Members of our classless society continue to shop for this elusive commodity along the boulevards of Paris or in the countryside of Provence, where popular travel literature has decreed that the well-cultivated soul should own a rustic, sun-drenched villa (see “A Place in Provence”). This extended chain of invasion began in earnest with Benjamin Franklin, who, in 1776, led an American delegation to obtain economic and military assistance from the government of Louis XVI. The protean Franklin, slyly assessing his dim prospects for shining amid so much Baccarat-lit opulence, won over the court by donning a coonskin cap to emphasize his feral origins. After immersing himself in French comforts both epicurean and prurient, he obtained his treaties, securing arms, troops, and money for the colonists and, in the same stroke, adding yet another persona to his growing repertoire—that of pop idol. His fur-clad profile decorated everyday objects ranging from inkwells to chamber pots (a curious form of celebrity), making Franklin his country’s first successful export to its new ally’s shores.
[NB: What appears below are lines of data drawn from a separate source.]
N 1.601 13.382 16.361
N -0.075 16.481 16.404
Sr 4.298 14.214 7.546
N 6.375 15.033 7.808
N 1.495 12.02 8.055
N -1.379 11.907 8.174
N 5.943 9.6 8.316
Si 2.847 11.146 8.293
Sr -0.347 14.527 8.273
P 7.311 10.368 8.461
N 4.338 11.922 8.699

Those that followed—Western garb (a perennial fixation for so many Europeans), jazz, Josephine Baker, and le Big Mac—share with Franklin’s disingenuous costume a whiff of the bizarre, a hint of sauvagerie that, like the barnyard essences of a well-aged Bordeaux, piques the Gallic nose. Given the unimaginative bent of American tastes, one is hard put to comprehend how we came to so idealize the luxuries of a race whose antecedents crept up on a snail happily devouring its leaf and conceived of the hapless gastropod as dinner. Although, in fairness, the Romans first took this leap of faith, the French polished and purified the practice, fashioning from it an agricultural discipline, heliculture, and then a culinary form that blends the erstwhile pest into a composition of garlic and butter sufficiently artful to overcome even American squeamishness.
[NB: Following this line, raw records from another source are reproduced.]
Relaxed structures from a DFT study of the reaction Te (adatom) + P (top layer) → Te (top layer) + P (adatom) (an adatom's exchange into the top layer) on clean InP(110)

They can include metastable forms and reference structures, such as a clean host or a free molecule. Learned potentials proposed many of the starting structures, and made any amorphous part.

A slab (H12In30P30Te), relaxed in r2SCAN+rVV10 with the first 24 atoms held:
73
Lattice="12.4857 0 0 0 11.7716 0 0 0 25" pbc="T T F"
H 0 1.01 6
H 4.162 1.01 6
H 8.324 1.01 6
H 0 6.896 6
H 4.162 6.896 6
H 8.324 6.896 6
H 2.081 3.589 6.261
H 6.243 3.589 6.261
H 10.405 3.589 6.261
H 2.081 9.475 6.261
H 6.243 9.475 6.261
H 10.405 9.475 6.261
In 0 0 7.429
In 4.162 0 7.429
In 8.324 0 7.429
P 2.081 4.414 7.429
P 6.243 4.414 7.429
P 10.405 4.414 7.429
In 0 5.886 7.429
In 4.162 5.886 7.429
In 8.324 5.886 7.429
P 2.081 10.3 7.429
P 6.243 10.3 7.429
P 10.405 10.3 7.429
In 2.081 2.838 9.448
P 4.167 1.379 9.54
P 8.324 1.374 9.543
P 12.479 1.379 9.541
In 6.249 2.861 9.485
In 10.398 2.862 9.485
P 4.167 7.296 9.513
P 8.324 7.276 9.54
P 12.48 7.296 9.514
In 2.081 8.763 9.491
In 6.249 8.762 9.484
In 10.399 8.762 9.484
P 2.081 4.376 11.486
In 4.196 5.806 11.547
In 12.451 5.806 11.549
P 6.25 4.298 11.602
P 10.398 4.297 11.603
In 8.324 5.789 11.593
P 2.08 10.172 11.63
P 6.238 10.174 11.619
P 10.41 10.174 11.62
In 0.003 11.669 11.598
In 4.158 11.667 11.596
In 8.324 11.663 11.602
In 2.084 2.954 13.572
P 0.022 1.434 13.665
P 4.142 1.431 13.663
P 8.324 1.401 13.672
P 0.015 7.207 13.659
P 4.144 7.208 13.657
P 8.322 7.26 13.694
In 6.241 2.883 13.775
In 10.406 2.884 13.778
In 2.08 8.705 13.787
In 6.217 8.714 13.77
In 10.429 8.713 13.772
In 0.018 11.299 15.316
In 4.143 11.298 15.316
In 8.324 11.262 15.312
In 4.174 5.415 15.448
In 8.32 5.384 15.382
In 12.469 5.41 15.446
P 6.246 4.116 16.028
P 10.393 4.118 16.03
P 2.081 10.038 15.982
P 6.224 10.046 15.962
P 10.423 10.047 15.962
P 2.071 3.837 16.054
Te 2.084 6.154 17.281

A slab (H12In30P30Te), relaxed in r2SCAN+rVV10 with the first 24 atoms held:
73
Lattice="12.4857 0 0 0 11.7716 0 0 0 25" pbc="T T F"
H 0 1.01 6
H 4.162 1.01 6
H 8.324 1.01 6
H 0 6.896 6
H 4.162 6.896 6
H 8.324 6.896 6
H 2.081 3.589 6.261
H 6.243 3.589 6.261
H 10.405 3.589 6.261
H 2.081 9.475 6.261
H 6.243 9.475 6.261
H 10.405 9.475 6.261
In 0 0 7.429
In 4.162 0 7.429
In 8.324 0 7.429
P 2.081 4.414 7.429
P 6.243 4.414 7.429
P 10.405 4.414 7.429
In 0 5.886 7.429
In 4.162 5.886 7.429
In 8.324 5.886 7.429
P 2.081 10.3 7.429
P 6.243 10.3 7.429
P 10.405 10.3 7.429
P 0.003 1.425 9.516
P 4.161 1.393 9.531
P 8.323 1.397 9.527
In 2.092 2.882 9.489
In 6.241 2.873 9.474
In 10.398 2.878 9.485
P 0.002 7.256 9.537
P 4.165 7.26 9.548
P 8.321 7.26 9.547
In 2.078 8.731 9.465
In 6.242 8.74 9.476
In 10.41 8.73 9.466
P 10.46 10.202 11.549
In 4.126 11.625 11.539
In 8.362 11.628 11.531
P 2.091 4.313 11.615
P 6.243 4.261 11.621
P 10.395 4.311 11.608
In -0.001 5.787 11.598
In 4.179 5.786 11.626
In 8.307 5.781 11.619
P 2.028 10.199 11.551
P 6.245 10.202 11.578
In 0.002 11.745 11.573
In 6.245 2.492 13.574
P 4.126 7.398 13.617
P 8.36 7.394 13.611
P 4.064 1.278 13.658
P 8.424 1.277 13.655
P -0.001 1.437 13.686
P 12.484 7.274 13.682
In 2.033 8.815 13.718
In 10.449 8.816 13.715
In 2.096 2.917 13.786
In 10.388 2.918 13.78
In 6.245 8.801 13.752
P 6.249 4.568 14.922
In 0.002 11.308 15.333
In 0.003 5.405 15.381
In 4.139 11.2 15.36
In 8.351 11.203 15.361
In 4.034 5.698 15.455
In 8.465 5.711 15.462
P 2.107 4.181 16.019
P 10.383 4.182 16.015
P 2.037 10.002 15.997
P 6.246 10.012 16.015
P 10.451 10.002 15.995
Te 6.252 5.339 17.39

A slab (H12In30P30Te), relaxed in r2SCAN+rVV10 with the first 24 atoms held:
73
Lattice="12.4857 0 0 0 11.7716 0 0 0 25" pbc="T T F"
H 0 1.01 6
H 4.162 1.01 6
H 8.324 1.01 6
H 0 6.896 6
H 4.162 6.896 6
H 8.324 6.896 6
H 2.081 3.589 6.261
H 6.243 3.589 6.261
H 10.405 3.589 6.261
H 2.081 9.475 6.261
H 6.243 9.475 6.261
H 10.405 9.475 6.261
In 0 0 7.429
In 4.162 0 7.429
In 8.324 0 7.429
P 2.081 4.414 7.429
P 6.243 4.414 7.429
P 10.405 4.414 7.429
In 0 5.886 7.429
In 4.162 5.886 7.429
In 8.324 5.886 7.429
P 2.081 10.3 7.429
P 6.243 10.3 7.429
P 10.405 10.3 7.429
P 0.001 1.394 9.53
P 4.163 1.426 9.514
P 8.324 1.394 9.53
In 2.072 2.88 9.486
In 6.253 2.88 9.486
In 10.405 2.872 9.474
P 4.162 7.255 9.538
P 8.327 7.26 9.547
P 12.484 7.259 9.549
In 2.086 8.729 9.465
In 6.238 8.73 9.465
In 10.406 8.738 9.475
P 2.136 10.202 11.55
In 0.036 11.626 11.537
In 8.29 11.626 11.537
P 2.072 4.311 11.613
P 6.254 4.31 11.612
P 10.406 4.258 11.622
In 4.163 5.785 11.601
In 8.344 5.782 11.622
In 12.468 5.781 11.625
P 6.19 10.202 11.55
P 10.406 10.199 11.58
In 4.163 11.747 11.573
In 10.406 2.492 13.58
P 0.038 7.395 13.615
P 8.289 7.396 13.612
P 0.101 1.275 13.659
P 8.227 1.275 13.659
P 4.163 1.436 13.688
P 4.163 7.273 13.683
In 2.129 8.815 13.714
In 6.197 8.816 13.714
In 2.066 2.918 13.783
In 6.26 2.916 13.783
In 10.407 8.796 13.754
P 10.409 4.57 14.928
In 4.163 11.305 15.335
In 4.164 5.404 15.383
In 0.026 11.199 15.364
In 8.301 11.199 15.364
In 0.141 5.708 15.464
In 8.189 5.701 15.452
P 2.06 4.181 16.02
P 6.27 4.181 16.019
P 2.128 9.998 15.995
P 6.199 9.998 15.995
P 10.406 10.009 16.017
Te 10.412 5.362 17.391

A slab (H12In30P30Te), relaxed in r2SCAN+rVV10 with the first 24 atoms held:
73
Lattice="12.4857 0 0 0 11.7716 0 0 0 25" pbc="T T F"
H 0 1.01 6
H 4.162 1.01 6
H 8.324 1.01 6
H 0 6.896 6
H 4.162 6.896 6
H 8.324 6.896 6
H 2.081 3.589 6.261
H 6.243 3.589 6.261
H 10.405 3.589 6.261
H 2.081 9.475 6.261
H 6.243 9.475 6.261
H 10.405 9.475 6.261
In 0 0 7.429
In 4.162 0 7.429
In 8.324 0 7.429
P 2.081 4.414 7.429
P 6.243 4.414 7.429
P 10.405 4.414 7.429
In 0 5.886 7.429
In 4.162 5.886 7.429
In 8.324 5.886 7.429
P 2.081 10.3 7.429
P 6.243 10.3 7.429
P 10.405 10.3 7.429
In 2.081 2.843 9.441
P 4.168 1.38 9.536
P 12.479 1.38 9.535
In 6.251 2.865 9.486
In 10.397 2.865 9.486
P 4.173 7.292 9.523
P 8.324 7.276 9.536
P 12.475 7.292 9.523
In 2.081 8.749 9.479
In 6.253 8.758 9.484
In 10.394 8.758 9.484
P 8.324 1.371 9.551
P 2.081 4.399 11.47
P 6.266 4.333 11.596
P 10.382 4.333 11.595
In 4.198 5.823 11.576
In 12.449 5.823 11.576
In 8.324 5.861 11.635
P 2.081 10.146 11.613
P 6.249 10.143 11.63
P 10.399 10.143 11.63
In 4.175 11.616 11.559
In 8.324 11.642 11.603
In 12.473 11.615 11.558
In 2.08 2.809 13.427
P -0.001 1.388 13.561
P 4.162 1.388 13.564
P 8.324 1.374 13.668
In 6.246 2.834 13.695
In 10.401 2.834 13.695
P 0.004 7.243 13.72
P 4.157 7.242 13.72
P 8.325 7.35 13.756
In 2.08 8.763 13.813
In 6.197 8.833 13.887
In 10.451 8.835 13.889
In 4.314 5.329 15.34
In 12.334 5.33 15.341
In 8.324 5.385 15.323
In 8.326 11.312 15.426
In 0.178 11.591 15.543
In 3.989 11.582 15.54
P 2.08 4.079 15.695
P 6.307 4.029 15.996
P 10.34 4.029 15.997
P 2.081 10 15.998
P 6.144 10.227 16.035
P 10.508 10.23 16.036
Te 2.075 1.989 17.072

A slab (H12In30P30Te), relaxed in r2SCAN+rVV10 with the first 24 atoms held:
73
Lattice="12.4857 0 0 0 11.7716 0 0 0 25" pbc="T T F"
H 0 1.01 6
H 4.162 1.01 6
H 8.324 1.01 6
H 0 6.896 6
H 4.162 6.896 6
H 8.324 6.896 6
H 2.081 3.589 6.261
H 6.243 3.589 6.261
H 10.405 3.589 6.261
H 2.081 9.475 6.261
H 6.243 9.475 6.261
H 10.405 9.475 6.261
In 0 0 7.429
In 4.162 0 7.429
In 8.324 0 7.429
P 2.081 4.414 7.429
P 6.243 4.414 7.429
P 10.405 4.414 7.429
In 0 5.886 7.429
In 4.162 5.886 7.429
In 8.324 5.886 7.429
P 2.081 10.3 7.429
P 6.243 10.3 7.429
P 10.405 10.3 7.429
P 0.001 1.375 9.549
P 4.154 1.382 9.539
P 8.328 1.39 9.528
In 6.241 2.847 9.461
In 2.076 2.86 9.48
In 10.411 2.861 9.481
P 0.004 7.278 9.536
P 4.155 7.284 9.526
P 8.329 7.289 9.519
In 2.08 8.763 9.491
In 6.241 8.753 9.478
In 10.409 8.754 9.475
P 6.255 4.341 11.528
P 2.077 4.318 11.597
P 10.403 4.304 11.597
In 4.166 5.788 11.564
In 8.338 5.804 11.562
In 12.472 5.788 11.583
P 2.084 10.174 11.632
P 6.244 10.187 11.592
P 10.394 10.184 11.592
In 4.166 11.673 11.599
In 8.321 11.679 11.577
In 12.481 11.666 11.612
P 8.291 1.41 13.636
P 4.241 1.431 13.657
P 12.456 1.413 13.695
In 2.11 2.789 13.658
In 6.291 3.04 13.723
P 4.189 7.229 13.653
P 8.288 7.209 13.669
P 12.463 7.308 13.656
In 6.251 8.748 13.744
In 10.336 8.747 13.739
In 10.349 2.892 13.762
In 2.118 8.732 13.8
In 4.19 11.312 15.319
In 8.297 11.307 15.313
In 12.477 11.251 15.321
In 12.169 5.521 15.366
In 4.462 5.677 15.61
In 8.234 5.615 15.665
P 10.246 4.119 16.027
P 6.242 10.027 15.968
P 10.376 10.036 15.954
P 2.103 10.064 15.983
P 6.051 3.642 16.174
Te 2.057 4.241 16.155
P 6.338 5.653 17.265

The French genius has always been a developed attention to detail and a consummate subtlety that enables them to make from objects both simple and profane—some dried flowers for perfume, linen for sheets—things sumptuous and exotic. But even more remarkable than this aesthetic alchemy is their ability to keenly appreciate their handiwork. Diarist Edmond Deschaumes describes in his 1890 memoir, Journal d’un lycéen, how the residents of Paris, while that city was under Prussian siege, resorted, of necessity, to eating rats and household pets. A friend of Deschaumes’ details the finer points of a lunch served him by his uncle, consisting of minced saddle of cat with a sauce mayonnaise, dog cutlets, and petits pois. A salmi of rat and horse-marrow pudding rounded out the menu, the friend says, but he did not try them, though this does not prevent his speculating on their potential virtues and faults. And this, I nodded to myself, as I poured a second glass of rosé, may be the French recipe for good living: a generous portion of discovery, a well-seasoned sense of nuance, a measure of danger, and—always—the correct sauce.